I removed line for /dev/sdd1in etc/fstab and now usb card memory looks like restore to normal.
But sdb3 and sdc1 I (Windows storage HDD and Raid0 )can not unmount and remount ( and I have a writing privileges now)

Morbius1
October 2nd, 2011, 07:43 PM
But sdb3 and sdc1 I (Windows storage HDD and Raid0 )can not unmount and remount ( and I have a writing privileges now)

/dev/sdb3 /media/sdb3 ntfs nls=iso8859-1,rw,umask=000 0 0
/dev/sdc1 /media/sdc1 ntfs nls=iso8859-1,rw,umask=000 0 0

Those 2 lines will mount automatically at boot those 2 ntfs partitions with r/w/x access to everyone. You have no need to unmount them. That's why you put them in fstab.

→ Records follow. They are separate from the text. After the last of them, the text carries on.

Output of a DFT surrogate for known or invented materials.

Formula; Theory; Remark; Predicted E_Tauc [eV]
melt-quenched amorphous Si0.41Al0.34P0.25O1.19N0.51; ML-r2SCAN with HSE06's shift; "a learned potential made the glass; this method failed a lab check"; 5.67
melt-quenched amorphous TiO2–HfO2–Ta2O5–SrO (58.5 mol% TiO2, 25.5 mol% HfO2, 6.4 mol% Ta2O5, 9.6 mol% SrO); ML-r2SCAN with HSE06's shift; "a learned potential made the glass; this method failed a lab check"; 4.23
melt-quenched amorphous Hf0.54Sr0.46O0.79N0.5; ML-r2SCAN with HSE06's shift; "a learned potential made the glass; this method failed a lab check"; 3.35
melt-quenched amorphous Al2O3–SrO–HfO2 (46 mol% Al2O3, 29.2 mol% SrO, 24.8 mol% HfO2); ML-r2SCAN with HSE06's shift; "a learned potential made the glass; this method failed a lab check"; 5.73
melt-quenched amorphous Si0.63B0.23Li0.14O0.72N0.64; ML-r2SCAN with HSE06's shift; "a learned potential made the glass; this method failed a lab check"; 5.23
amorphous Hf62Zr32Fe6 oxide; ML-r2SCAN with HSE06's shift; "a learned potential made the glass; this method failed a lab check"; 4.84
amorphous B76Ti24 oxide; ML-r2SCAN with HSE06's shift; "a learned potential made the glass; this method failed a lab check"; 4.70
melt-quenched amorphous MgO–Ga2O3 (73.4 mol% MgO, 26.6 mol% Ga2O3); ML-r2SCAN with HSE06's shift; "a learned potential made the glass; this method failed a lab check"; 3.66
melt-quenched amorphous Ge6Te46S48 (at.%); ML-r2SCAN with HSE06's shift; "a learned potential made the glass; this method failed a lab check"; 0.78
melt-quenched amorphous CaO–SiO2 (75 mol% CaO, 25 mol% SiO2); ML-r2SCAN with HSE06's shift; "a learned potential made the glass; this method failed a lab check"; 5.28
melt-quenched amorphous P2O5–Al2O3–B2O3 (76 mol% P2O5, 14 mol% Al2O3, 10 mol% B2O3); ML-r2SCAN with HSE06's shift; "a learned potential made the glass; this method failed a lab check"; 7.60
melt-quenched amorphous ZrO2–La2O3–HfO2 (62.4 mol% ZrO2, 17.6 mol% La2O3, 20 mol% HfO2); ML-r2SCAN with HSE06's shift; "a learned potential made the glass; this method failed a lab check"; 5.22
melt-quenched amorphous Ga2O3–SnO2–SiO2 (38.9 mol% Ga2O3, 54.2 mol% SnO2, 6.9 mol% SiO2); ML-r2SCAN with HSE06's shift; "a learned potential made the glass; this method failed a lab check"; 2.76
melt-quenched amorphous SiO2–Al2O3–B2O3 (81.7 mol% SiO2, 9.5 mol% Al2O3, 8.9 mol% B2O3); ML-r2SCAN with HSE06's shift; "a learned potential made the glass; this method failed a lab check"; 7.34
melt-quenched amorphous Al27Ga14Si21As38 (at.%); ML-r2SCAN with HSE06's shift; "a learned potential made the glass; this method failed a lab check"; 1.73
melt-quenched amorphous Ta2O5–Nb2O5–SiO2 (52.7 mol% Ta2O5, 25.9 mol% Nb2O5, 21.4 mol% SiO2); ML-r2SCAN with HSE06's shift; "a learned potential made the glass; this method failed a lab check"; 4.44
melt-quenched amorphous Ta2O5–Y2O3 (83 mol% Ta2O5, 17 mol% Y2O3); ML-r2SCAN with HSE06's shift; "a learned potential made the glass; this method failed a lab check"; 4.73
melt-quenched amorphous Ge37Sb29Te26S8 (at.%); ML-r2SCAN with HSE06's shift; "a learned potential made the glass; this method failed a lab check"; 0.32
melt-quenched amorphous In4Ge52Te21S23 (at.%); ML-r2SCAN with HSE06's shift; "a learned potential made the glass; this method failed a lab check"; 0.44
amorphous La48Si41Zr11 oxide; ML-r2SCAN with HSE06's shift; "a learned potential made the glass; this method failed a lab check"; 5.85
amorphous Y58In42 oxide; ML-r2SCAN with HSE06's shift; "a learned potential made the glass; this method failed a lab check"; 3.47
amorphous In74Si26 oxynitride with 85% N; ML-r2SCAN with HSE06's shift; "a learned potential made the glass; this method failed a lab check"; 1.95
melt-quenched amorphous Sr42Sb22Te22Se14 (at.%); ML-r2SCAN with HSE06's shift; "a learned potential made the glass; this method failed a lab check"; 1.55
melt-quenched amorphous B2O3–La2O3–SrO–BaO (40 mol% B2O3, 20 mol% La2O3, 24 mol% SrO, 16 mol% BaO); ML-r2SCAN with HSE06's shift; "a learned potential made the glass; this method failed a lab check"; 6.01
amorphous Al70La30 oxynitride with 28% N; ML-r2SCAN with HSE06's shift; "a learned potential made the glass; this method failed a lab check"; 4.29
melt-quenched amorphous Mg0.58B0.42O0.76N0.3; ML-r2SCAN with HSE06's shift; "a learned potential made the glass; this method failed a lab check"; 4.86
melt-quenched amorphous Ge33Te55Se12 (at.%); ML-r2SCAN with HSE06's shift; "a learned potential made the glass; this method failed a lab check"; 0.59
melt-quenched amorphous ZrO2–SiO2–SrO (84 mol% ZrO2, 9 mol% SiO2, 7 mol% SrO); ML-r2SCAN with HSE06's shift; "a learned potential made the glass; this method failed a lab check"; 5.19
amorphous Si88N12 oxynitride with 45% N; ML-r2SCAN with HSE06's shift; "a learned potential made the glass; this method failed a lab check"; 5.00
melt-quenched amorphous HfO2–SiO2–Y2O3 (64.5 mol% HfO2, 26.2 mol% SiO2, 9.3 mol% Y2O3); ML-r2SCAN with HSE06's shift; "a learned potential made the glass; this method failed a lab check"; 5.73
melt-quenched amorphous La2O3–SrO (53.8 mol% La2O3, 46.2 mol% SrO); ML-r2SCAN with HSE06's shift; "a learned potential made the glass; this method failed a lab check"; 4.55
melt-quenched amorphous Ge23As20Se28S29 (at.%); ML-r2SCAN with HSE06's shift; "a learned potential made the glass; this method failed a lab check"; 1.73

Estimates from a network trained on simulations for known or invented materials (not first-principles results):

| Formula | Functional | Remark | Work of separation W_sep [J/m^2] |
|---|---|---|---|
| cubic strontium oxide (100) on tetragonal AgYTe₂ (001) | ML-r2SCAN+rVV10 | this method failed a lab check | 0.75 |
| P-3m1 TiSe2(0001) on Cmc21 Si2N2O(110) | ML-r2SCAN+rVV10 | this method failed a lab check | 0.38 |
| Im-3m Mo(100) on I-42m Cu2CdGeSe4(001) | ML-r2SCAN+rVV10 | this method failed a lab check | 2.84 |
| tetragonal CdZnTe₂ (100) [zincblende (110)] on orthorhombic tantalum(V) nitride (001) | ML-r2SCAN+rVV10 | this method failed a lab check | 0.57 |
| cubic LaRu₂ (111) on tetragonal copper gallium telluride (103) | ML-r2SCAN+rVV10 | this method failed a lab check | 2.20 |
| hexagonal Ti₂AlC (0001) on cubic indium phosphide (111)A, coincidence cell 3 | ML-r2SCAN+rVV10 | this method failed a lab check | 3.42 |
| tetragonal tin monoxide (001) on cubic germanium (110) | ML-r2SCAN+rVV10 | this method failed a lab check | 0.72 |
| hexagonal Nb₄AlC₃ (0001) on D03 triiron silicide (100), coincidence cell 2 | ML-r2SCAN+rVV10 | this method failed a lab check | 4.60 |
| cubic potassium bromide (100) on hexagonal thulium (0001) | ML-r2SCAN+rVV10 | this method failed a lab check | 0.61 |
| Immm RbO(001) on R-3c Fe2O3(10-11) | ML-r2SCAN+rVV10 | this method failed a lab check | 0.66 |
| I-42d CuGaSe2(110) on Pnma CaSc2O4(100) | ML-r2SCAN+rVV10 | this method failed a lab check | 0.73 |
| rhombohedral LiRhO₂ (101̄4) on orthorhombic zinc monoantimonide (001) | ML-r2SCAN+rVV10 | this method failed a lab check | 1.28 |
| P63/mmc Zr2N2S(0001) on C2/m Zn2V2O7(021) | ML-r2SCAN+rVV10 | this method failed a lab check | 1.36 |
| tetragonal lead tetrafluoride (001) on 6H silicon carbide (101̄0) | ML-r2SCAN+rVV10 | this method failed a lab check | 4.16 |
| Ia-3 In2O3(100) on Pm-3m Pd3Sn(111) | ML-r2SCAN+rVV10 | this method failed a lab check | 1.68 |
| hexagonal niobium nitride (101̄0) on hexagonal manganese telluride (101̄0), coincidence cell 2 | ML-r2SCAN+rVV10 | this method failed a lab check | 0.37 |
| Fm-3m TbTe(100) on I4/mmm Ba3In2O6(001) | ML-r2SCAN+rVV10 | this method failed a lab check | 1.31 |
| P6/mmm YSi2(10-10) on P4/nmm TmOI(001) | ML-r2SCAN+rVV10 | this method failed a lab check | 0.26 |
| I4/mmm Rb2CaH4(001) on I41/amd ZrSiO4(110) | ML-r2SCAN+rVV10 | this method failed a lab check | 0.39 |
| trigonal Ni₂In₃ (0001) on tetragonal zinc tin phosphide (110) | ML-r2SCAN+rVV10 | this method failed a lab check | 1.36 |
| hexagonal tungsten mononitride (101̄2) on hexagonal gallium nitride (0001)B, coincidence cell 3 | ML-r2SCAN+rVV10 | this method failed a lab check | 4.68 |
| cubic ZrRu (110) on PbFCl-type barium hydride bromide (001) | ML-r2SCAN+rVV10 | this method failed a lab check | 0.74 |
| Pnma NiSi(011) on Fm-3m Cu(111), fit 4 | ML-r2SCAN+rVV10 | this method failed a lab check | 3.03 |
| Cmcm Sr3Sn2O7(100) on P-4m2 InGaSb2(001) [zincblende (100)] | ML-r2SCAN+rVV10 | this method failed a lab check | 0.75 |
| rutile ruthenium dioxide (110) on orthorhombic yttrium fluoride (010) | ML-r2SCAN+rVV10 | this method failed a lab check | 0.82 |
| rhombohedral aluminum fluoride (0001) on hexagonal tungsten diselenide (0001) | ML-r2SCAN+rVV10 | this method failed a lab check | 0.15 |
| tantalum nitride (101̄0) (P6̄m2) on orthorhombic tantalum(V) nitride (001) | ML-r2SCAN+rVV10 | this method failed a lab check | 1.55 |
| B2 HoRh (110) on cubic indium phosphide (110) | ML-r2SCAN+rVV10 | this method failed a lab check | 2.11 |
| tetragonal HgCdTe₂ (100) [zincblende (110)] on hexagonal tungsten carbide (112̄0) | ML-r2SCAN+rVV10 | this method failed a lab check | 1.87 |
| Im-3m Fe(110) on F-43m CdTe(110) | ML-r2SCAN+rVV10 | this method failed a lab check | 1.67 |
| cubic yttrium dihydride (111) on rock-salt indium monotelluride (100) | ML-r2SCAN+rVV10 | this method failed a lab check | 1.24 |
| orthorhombic palladium monosilicide (111) on cubic boron phosphide (110) | ML-r2SCAN+rVV10 | this method failed a lab check | 2.09 |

# Learned estimates of DFT results for possibly hypothetical materials

With ML-hybrid DFT (HSE06), we obtain for a substitutional Mg impurity at the Cu site in monoclinic In₂Cu₂Se₃S (space group C2) (remark: further charges may be stable) a (+1/0) charge transition level above the VBM of 0.88 eV.

With ML-r²SCAN with HSE06 band edges, we obtain for a vacancy on the As sublattice in monoclinic AlAgK₂SbAs (space group C2/m) (remark: further charges may be stable) a (+1/0) charge transition level above the VBM of 0.82 eV.

Calculations on Cd on Li's site in Li6Cd3Cu2Si5Ag4O20 (space group P31c) with ML-r²SCAN with HSE06 band edges (remark: further charges may be stable) yield a (+1/0) charge transition level above the VBM of 2.25 eV.

With ML-r²SCAN with HSE06 band edges, we obtain for a substitutional Au impurity at the Se site in orthorhombic ScLaSe₃ (space group Pnma) (remark: further charges may be stable) a (+1/0) charge transition level above the VBM of 0.86 eV.

With ML-r²SCAN+rVV10 with HSE06 band edges, we obtain for a substitutional Sn impurity at the Ga site in cubic GaIn₃As₄ (space group P-43m) (remark: further charges may be stable) a (+1/0) charge transition level above the VBM of 0.58 eV.

With ML-DD-RSH-CAM, we obtain for a vacancy on the H sublattice in orthorhombic TmHO (space group Pnma) (remark: further charges may be stable; 4f levels left out) a (+1/0) charge transition level above the VBM of 3.95 eV.

With ML-r²SCAN with HSE06 band edges, we obtain for Pm on Mg's site in MgNb2O6 (space group Pbcn) (remark: further charges may be stable; 4f levels left out) a (+1/0) charge transition level above the VBM of 4.33 eV.

Calculations on a substitutional Tb impurity at the Sn site in orthorhombic Sn₃TiO₈ (space group Immm) with ML-hybrid DFT (HSE06) (remark: further charges may be stable; 4f levels left out) yield a (+1/0) charge transition level above the VBM of 0.11 eV.

With ML-r²SCAN with HSE06 band edges, we obtain for a substitutional Nb impurity at the Hf site in cubic hafnium disulphide (HfS₂) (space group Fd-3m) (remark: further charges may be stable) a (+1/0) charge transition level above the VBM of 1.08 eV.

With ML-r²SCAN with HSE06 band edges, we obtain for a substitutional W impurity at the Ta site in triclinic CrTa₂O₈ (space group P1) (remark: further charges may be stable) a (+1/0) charge transition level above the VBM of 2.39 eV.

Calculations on a vacancy on the O sublattice in monoclinic magnesium metagermanate (MgGeO₃) (space group C2/m) with ML-hybrid DFT (HSE06) (remark: further charges may be stable) yield a (+1/0) charge transition level above the VBM of 2.37 eV.

Calculations on Na on Zn's site in NaYZn2Te4 (space group P-3m1) with ML-hybrid DFT (HSE06) (remark: further charges may be stable) yield a (+1/0) charge transition level above the VBM of 0.01 eV.

Calculations on a vacancy on the N sublattice in tetragonal TiCa₃BaN₄ (space group I4₁/a) with ML-r²SCAN with HSE06 band edges (remark: further charges may be stable) yield a (+1/0) charge transition level above the VBM of 2.40 eV.

Calculations on a vacancy on the P sublattice in orthorhombic MgSiAsP (space group I2₁2₁2₁) with ML-r²SCAN with HSE06 band edges (remark: further charges may be stable) yield a (+1/0) charge transition level above the VBM of 0.94 eV.

With ML-r²SCAN with HSE06 band edges, we obtain for a substitutional S impurity at the N site in orthorhombic Si₂CN₄ (space group Aea2) (remark: further charges may be stable) a (+1/0) charge transition level above the VBM of 2.72 eV.

Calculations on a substitutional I impurity at the Se site in orthorhombic PtGeSe (space group Pca2₁) with ML-hybrid DFT (HSE06) (remark: further charges may be stable) yield a (+1/0) charge transition level above the VBM of 0.84 eV.

With ML-r²SCAN with HSE06 band edges, we obtain for a N self-interstitial in hexagonal gallium(III) nitride (GaN) (space group P6₃mc) (remark: further charges may be stable) a (+1/0) charge transition level above the VBM of 2.04 eV.

With ML-hybrid DFT (HSE06), we obtain for F on B's site in Na2BF (space group P21/c) (remark: further charges may be stable) a (+1/0) charge transition level above the VBM of 0.80 eV.

With ML-r²SCAN with HSE06 band edges, we obtain for a substitutional Nb impurity at the Zr site in rhombohedral Zr₇Sr₁₆SiO₃₂ (space group R-3m) (remark: further charges may be stable) a (+1/0) charge transition level above the VBM of 4.02 eV.

Calculations on interstitial H in AgInSeS (space group Cc) with ML-r²SCAN+rVV10 with HSE06 band edges (remark: further charges may be stable) yield a (+1/0) charge transition level above the VBM of 1.20 eV.

With ML-hybrid DFT (HSE06), we obtain for Ge on Ga's site in In7GaO12 (space group C2/c) (remark: further charges may be stable) a (+1/0) charge transition level above the VBM of 2.68 eV.

With ML-r²SCAN with HSE06 band edges, we obtain for an O self-interstitial in orthorhombic SbCoO₄ (space group Pbcn) (remark: further charges may be stable) a (+1/0) charge transition level above the VBM of 1.36 eV.

Calculations on a vacancy on the N sublattice in chalcopyrite GaAlN₂ with ML-r²SCAN with HSE06 band edges (remark: further charges may be stable) yield a (+1/0) charge transition level above the VBM of 3.52 eV.

Calculations on the H interstitial in monoclinic In₂Ag₂TeSe₃ (space group C2) with ML-r²SCAN+rVV10 with HSE06 band edges (remark: further charges may be stable) yield a (+1/0) charge transition level above the VBM of 0.91 eV.

With ML-hybrid DFT (HSE06), we obtain for a Sn self-interstitial in tetragonal stannic oxide (SnO₂) (space group P4₂/nmc) (remark: further charges may be stable) a (+1/0) charge transition level above the VBM of 2.92 eV.

Calculations on a substitutional O impurity at the Zn site in orthorhombic zinc germanium dinitride (ZnGeN₂) (space group Pna2₁) with ML-r²SCAN with HSE06 band edges (remark: further charges may be stable) yield a (+1/0) charge transition level above the VBM of 1.36 eV.

Calculations on interstitial Sc in Sm5ScN6 (space group C2/m) with ML-r²SCAN with HSE06 band edges (remark: further charges may be stable; 4f levels left out) yield a (+1/0) charge transition level above the VBM of 0.78 eV.

Calculations on a substitutional Cr impurity at the Al site in monoclinic Al₂Sr₃As₄ (space group C2/c) with ML-r²SCAN+rVV10 with HSE06 band edges (remark: further charges may be stable) yield a (+1/0) charge transition level above the VBM of 0.29 eV.

Calculations on a S self-interstitial in monoclinic BiAs₃S₆ (space group Cm) with ML-hybrid DFT (HSE06) (remark: further charges may be stable) yield a (+1/0) charge transition level above the VBM of 0.49 eV.

With ML-r²SCAN with HSE06 band edges, we obtain for a substitutional Os impurity at the N site in orthorhombic CrSr₃N₃ (space group Cmcm) (remark: further charges may be stable) a (+1/0) charge transition level above the VBM of 0.61 eV.

With ML-r²SCAN+rVV10 with HSE06 band edges, we obtain for Br on Se's site in SrCa2Se3 (space group P-3m1) (remark: further charges may be stable) a (+1/0) charge transition level above the VBM of 2.94 eV.

With ML-hybrid DFT (HSE06), we obtain for a substitutional C impurity at the Mg site in orthorhombic calcium magnesium silicide (CaMgSi) (space group Pnma) (remark: further charges may be stable) a (+1/0) charge transition level above the VBM of 0.10 eV.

Output of a DFT surrogate for known or invented materials (not calculations)

Compound, Functional, Remark, Effective work function (EWF) [eV]
Nb3Re on amorphous SiO2, ML-r2SCAN, a learned potential made the glass; this method failed a lab check, 3.90
W3Rh in contact with amorphous ZrO2, ML-r2SCAN, a learned potential made the glass; this method failed a lab check, 4.15
"largely disordered AgRe in contact with amorphous HfSiO4, interfacial oxygen 7 nm⁻²", ML-r2SCAN, a learned potential made the glass; this method failed a lab check, 5.43
"RuW in contact with amorphous Al2O3, interfacial oxygen 4.5 nm⁻²", ML-r2SCAN, a learned potential made the glass; this method failed a lab check, 4.80
"largely disordered BaRu in contact with amorphous HfSiO4, interfacial oxygen 2 nm⁻²", ML-r2SCAN, a learned potential made the glass; this method failed a lab check, 3.49
HfZr in contact with amorphous Al2O3, ML-r2SCAN, a learned potential made the glass; this method failed a lab check, 3.69
"largely disordered LaY in contact with amorphous HfO2, interfacial oxygen 7 nm⁻²", ML-r2SCAN, a learned potential made the glass; this method failed a lab check, 3.31
Mg3Ni in contact with amorphous Al2O3, ML-r2SCAN, a learned potential made the glass; this method failed a lab check, 3.36
"Co3Fe in contact with amorphous HfO2, interfacial oxygen 2 nm⁻²", ML-r2SCAN, a learned potential made the glass; this method failed a lab check, 4.54
Nb3Cu in contact with amorphous HfO2, ML-r2SCAN, a learned potential made the glass; this method failed a lab check, 3.79
La3Mg in contact with amorphous ZrO2, ML-r2SCAN, a learned potential made the glass; this method failed a lab check, 3.57
Co3Mn in contact with amorphous Al2O3, ML-r2SCAN, a learned potential made the glass; this method failed a lab check, 4.39
LuRu in contact with amorphous ZrO2, ML-r2SCAN, a learned potential made the glass; this method failed a lab check, 3.65
"largely disordered Zr3Pt in contact with amorphous HfO2, interfacial oxygen 4.5 nm⁻²", ML-r2SCAN, a learned potential made the glass; this method failed a lab check, 3.60
PtSc in contact with amorphous HfSiO4, ML-r2SCAN, a learned potential made the glass; this method failed a lab check, 3.86
"AlRh in contact with amorphous HfSiO4, interfacial oxygen 4.5 nm⁻²", ML-r2SCAN, a learned potential made the glass; this method failed a lab check, 4.88
"largely disordered AgOs in contact with amorphous HfO2, interfacial oxygen 4.5 nm⁻²", ML-r2SCAN, a learned potential made the glass; this method failed a lab check, 5.11
"BaPt in contact with amorphous ZrO2, interfacial oxygen 2 nm⁻²", ML-r2SCAN, a learned potential made the glass; this method failed a lab check, 3.65
TaOs in contact with amorphous HfO2, ML-r2SCAN, a learned potential made the glass; this method failed a lab check, 3.94
Sc3Zr on amorphous HfO2 with 4.5 O/nm² between them, ML-r2SCAN, a learned potential made the glass; this method failed a lab check, 3.40
Ru3Cr on amorphous ZrO2 with 7 O/nm² between them, ML-r2SCAN, a learned potential made the glass; this method failed a lab check, 5.04
Co3Cd in contact with amorphous Al2O3, ML-r2SCAN, a learned potential made the glass; this method failed a lab check, 3.99
Ta3Ca in contact with amorphous ZrO2, ML-r2SCAN, a learned potential made the glass; this method failed a lab check, 3.55
crystalline Ta3AuC4 on amorphous HfO2 with 4.5 O/nm² between them, ML-r2SCAN, a learned potential made the glass; this method failed a lab check, 4.11
"largely disordered AuRu in contact with amorphous HfO2, interfacial oxygen 4.5 nm⁻²", ML-r2SCAN, a learned potential made the glass; this method failed a lab check, 5.69
PtSb in contact with amorphous ZrO2, ML-r2SCAN, a learned potential made the glass; this method failed a lab check, 4.69
Hf3Al in contact with amorphous SiO2, ML-r2SCAN, a learned potential made the glass; this method failed a lab check, 3.82
In3Ru on amorphous SiO2, ML-r2SCAN, a learned potential made the glass; this method failed a lab check, 4.05
"Sr3Tc in contact with amorphous HfO2, interfacial oxygen 7 nm⁻²", ML-r2SCAN, a learned potential made the glass; this method failed a lab check, 3.31
CaTl on amorphous Al2O3 with 7 O/nm² between them, ML-r2SCAN, a learned potential made the glass; this method failed a lab check, 3.93
"Pt3Be in contact with amorphous HfO2, interfacial oxygen 2 nm⁻²", ML-r2SCAN, a learned potential made the glass; this method failed a lab check, 5.22
CrPt in contact with amorphous HfO2, ML-r2SCAN, a learned potential made the glass; this method failed a lab check, 4.36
ML estimates for materials that may not exist (not first-principles results)

Task: estimate the ML-r2SCAN+rVV10 result for a-(ZnO)0.589(WO3)0.3(Ga2O3)0.111 (remark: a learned potential made the glass).
Answer: density (d) 5.81 g/cm3

Q: What does ML-r2SCAN+rVV10 give for a-(TiO2)0.758(Ta2O5)0.242 (remark: a learned potential made the glass)?
A: The density (d) is 5.68 g/cm3.

Q: What does ML-r2SCAN+rVV10 give for a-Zr22Te78 (at.%) (remark: a learned potential made the glass)?
A: The density (d) is 5.49 g/cm3.

Q: What does ML-r2SCAN+rVV10 give for a-(HfO2)0.65(TiO2)0.29(SiO2)0.06 (remark: a learned potential made the glass)?
A: The density (d) is 7.56 g/cm3.

Q: What does ML-r2SCAN+rVV10 give for amorphous Si77Ba15Bi8 oxynitride with 20% N (remark: a learned potential made the glass)?
A: The density (d) is 3.52 g/cm3.

Q: What does ML-r2SCAN+rVV10 give for a-In2O3–SnO2–ZnO (37.9 mol% In2O3, 33.1 mol% SnO2, 29 mol% ZnO) (remark: a learned potential made the glass)?
A: The density (d) is 6.63 g/cm3.

Q: What does ML-r2SCAN+rVV10 give for a-Zr9Sb24S67 (at.%) (remark: a learned potential made the glass)?
A: The density (d) is 3.69 g/cm3.

Q: What does ML-DFT-r2SCAN give for amorphous W79Ni21 (remark: a learned potential made the glass)?
A: The density (d) is 16.65 g/cm3.

Task: estimate the ML-r2SCAN+rVV10 result for amorphous Ba60Si40 oxide (remark: a learned potential made the glass).
Answer: density (d) 4.62 g/cm3

Q: What does ML-r2SCAN+rVV10 give for a-Sb90P10 (remark: a learned potential made the glass)?
A: The density (d) is 5.87 g/cm3.

Q: What does ML-r2SCAN+rVV10 give for a-(B2O3)0.74(P2O5)0.15(La2O3)0.11 (remark: a learned potential made the glass)?
A: The density (d) is 2.70 g/cm3.

Task: estimate the ML-r2SCAN+rVV10 result for a-Sn5Te17Se78 (at.%) (remark: a learned potential made the glass).
Answer: density (d) 4.64 g/cm3

Task: estimate the ML-r2SCAN+rVV10 result for amorphous In48Al35Ga10Si7 oxide (remark: a learned potential made the glass).
Answer: density (d) 5.21 g/cm3

Q: What does ML-r2SCAN+rVV10 give for a-(In2O3)0.471(ZnO)0.294(GeO2)0.206(SnO2)0.029 (remark: a learned potential made the glass)?
A: The density (d) is 6.35 g/cm3.

Q: What does ML-r2SCAN+rVV10 give for a-W0.94Al0.06O0.394N1.678 (remark: a learned potential made the glass)?
A: The density (d) is 9.25 g/cm3.

Task: estimate the ML-r2SCAN+rVV10 result for amorphous La65Hf19Ge16 oxide (remark: a learned potential made the glass).
Answer: density (d) 6.58 g/cm3

Q: What does ML-r2SCAN+rVV10 give for amorphous Si69Nb26Y5 oxide (remark: a learned potential made the glass)?
A: The density (d) is 2.89 g/cm3.

Q: What does ML-DFT-r2SCAN give for amorphous W61B27Ta12 (remark: a learned potential made the glass)?
A: The density (d) is 16.44 g/cm3.

Task: estimate the ML-r2SCAN+rVV10 result for a-(Sc2O3)0.329(HfO2)0.571(La2O3)0.1 (remark: a learned potential made the glass).
Answer: density (d) 6.66 g/cm3

Task: estimate the ML-r2SCAN+rVV10 result for a-(SiO2)0.883(Y2O3)0.117 (remark: a learned potential made the glass).
Answer: density (d) 2.88 g/cm3

Task: estimate the ML-r2SCAN+rVV10 result for amorphous Al93Si7 oxynitride with 27% N (remark: a learned potential made the glass).
Answer: density (d) 3.10 g/cm3

Q: What does ML-r2SCAN+rVV10 give for a-(TiO2)0.705(SiO2)0.242(B2O3)0.053 (remark: a learned potential made the glass)?
A: The density (d) is 3.25 g/cm3.

Q: What does ML-r2SCAN+rVV10 give for a-(TeO2)0.913(P2O5)0.087 (remark: a learned potential made the glass)?
A: The density (d) is 5.22 g/cm3.

Q: What does ML-r2SCAN+rVV10 give for a-(Ta2O5)0.81(Y2O3)0.19 (remark: a learned potential made the glass)?
A: The density (d) is 7.33 g/cm3.

Q: What does ML-DFT-r2SCAN give for Ni67Mg29Ti4 metallic glass (at.%) (remark: a learned potential made the glass)?
A: The density (d) is 6.26 g/cm3.

Q: What does ML-DFT-r2SCAN give for Co38Ta27Hf24P11 metallic glass (at.%) (remark: a learned potential made the glass)?
A: The density (d) is 12.90 g/cm3.

Q: What does ML-r2SCAN+rVV10 give for a-Si0.5Sr0.34B0.16O0.678N0.601 (remark: a learned potential made the glass)?
A: The density (d) is 3.37 g/cm3.

Q: What does ML-r2SCAN+rVV10 give for amorphous Zr67Lu17La13Hf3 oxide (remark: a learned potential made the glass)?
A: The density (d) is 6.32 g/cm3.

Task: estimate the ML-r2SCAN+rVV10 result for a-Hf0.85B0.15O0.77N0.77 (remark: a learned potential made the glass).
Answer: density (d) 9.29 g/cm3

Q: What does ML-r2SCAN+rVV10 give for amorphous Si48N20La18Sr14 oxide (remark: a learned potential made the glass)?
A: The density (d) is 3.84 g/cm3.

Task: estimate the ML-r2SCAN+rVV10 result for a-Ge27Sb38Te35 (at.%) (remark: a learned potential made the glass).
Answer: density (d) 5.79 g/cm3

Q: What does ML-r2SCAN+rVV10 give for a-(ZrO2)0.639(La2O3)0.279(Al2O3)0.082 (remark: a learned potential made the glass)?
A: The density (d) is 5.61 g/cm3.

I don't understand the nature of the problem.

Aleksiy
October 2nd, 2011, 08:00 PM
The problem is in Storage Device Manager bugs. It screwed up my system. I corrected fstab manually - thanks all of you, who help me ):P. But I spent two days for it. And still not understand why I can not manually unmount and remount them now. And I am going to remove Storage Device Manager from my system, but afraid it will changed something again if I will do it. Because Storage Device Manager still have read-only option marked on my volumes - I can not unmarked it. I do not know , how it is working.